In relation to the institution of marriage, this means that this institution, already by its nature oriented toward the indissoluble union between man and woman, becomes concretely realizable in a context of Christian life. That is, under the “arch” of the Christian faith – as Guardini calls it – that which is natural in itself becomes realizable. If, however, this Christian faith is lacking, man is no longer capable of living that to which marriage is oriented already at the natural level. And in fact, in the societies of the Western world, ever more estranged from God, the Christian faith is gravely obfuscated. The result is a not-yet-concluded dissolution of that which is signified by marriage.
This development tragically proves Guardini right. He would have been surprised, however, and probably frightened as well, by the fact that not only in society but also in parts of the Catholic Church a grave obfuscation of faith in God is taking place. This has made it such that – as the book in question shows – indissoluble marriage between a man and a woman even in parts of the Church is being declared an outdated bit of sentimentalism: marriage is seen as on its way to being a “sacrament relegated to the niche,” and perhaps is even already a “residue of the history of the Church” (Bünker).

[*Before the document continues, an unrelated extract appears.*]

1. trigonal Mg-Au-Ag compound Mg4Au2Ag3 (P-3m1), neutral magnesium antisite on the silver site (8-fold site), calculated in a cell of 36 atoms: r2SCAN average outward relaxation of the first-neighbor shell around the defect 0.085 angstrom, largest displacement of a host atom 0.104 angstrom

The volume “Diversity of families” also shows clearly that those who uphold in the Church the point of view of post-Christian society don’t even want to hear about the mercy of God, as Pope Francis preaches it, because it is taken as representing just a pittance that does not lead to the official recognition of the diversity of families in the Church. And they also don’t want to see the Church’s recognition of the civilly “remarried” go only to extraordinary individual cases, as in the hopes expressed by Cardinal Kasper.
At least on this the secretary of the pastoral commission of the conference of Swiss bishops and the professor of ethical theology at the theological faculty of Chur, together with their coauthors, have made themselves clear in an unmistakable manner.
Thus no one will be able to say he has not had the chance to evaluate the true scope of what is on the agenda next autumn at the synod of bishops.
Let us be blunt. There are many people in positions of authority in the Church who hate the Church and despise traditional Catholic teaching. A good Pope would do something about this. Pope Francis seems ready to capitulate in many areas to these anti-Catholic bigots within Mother Church.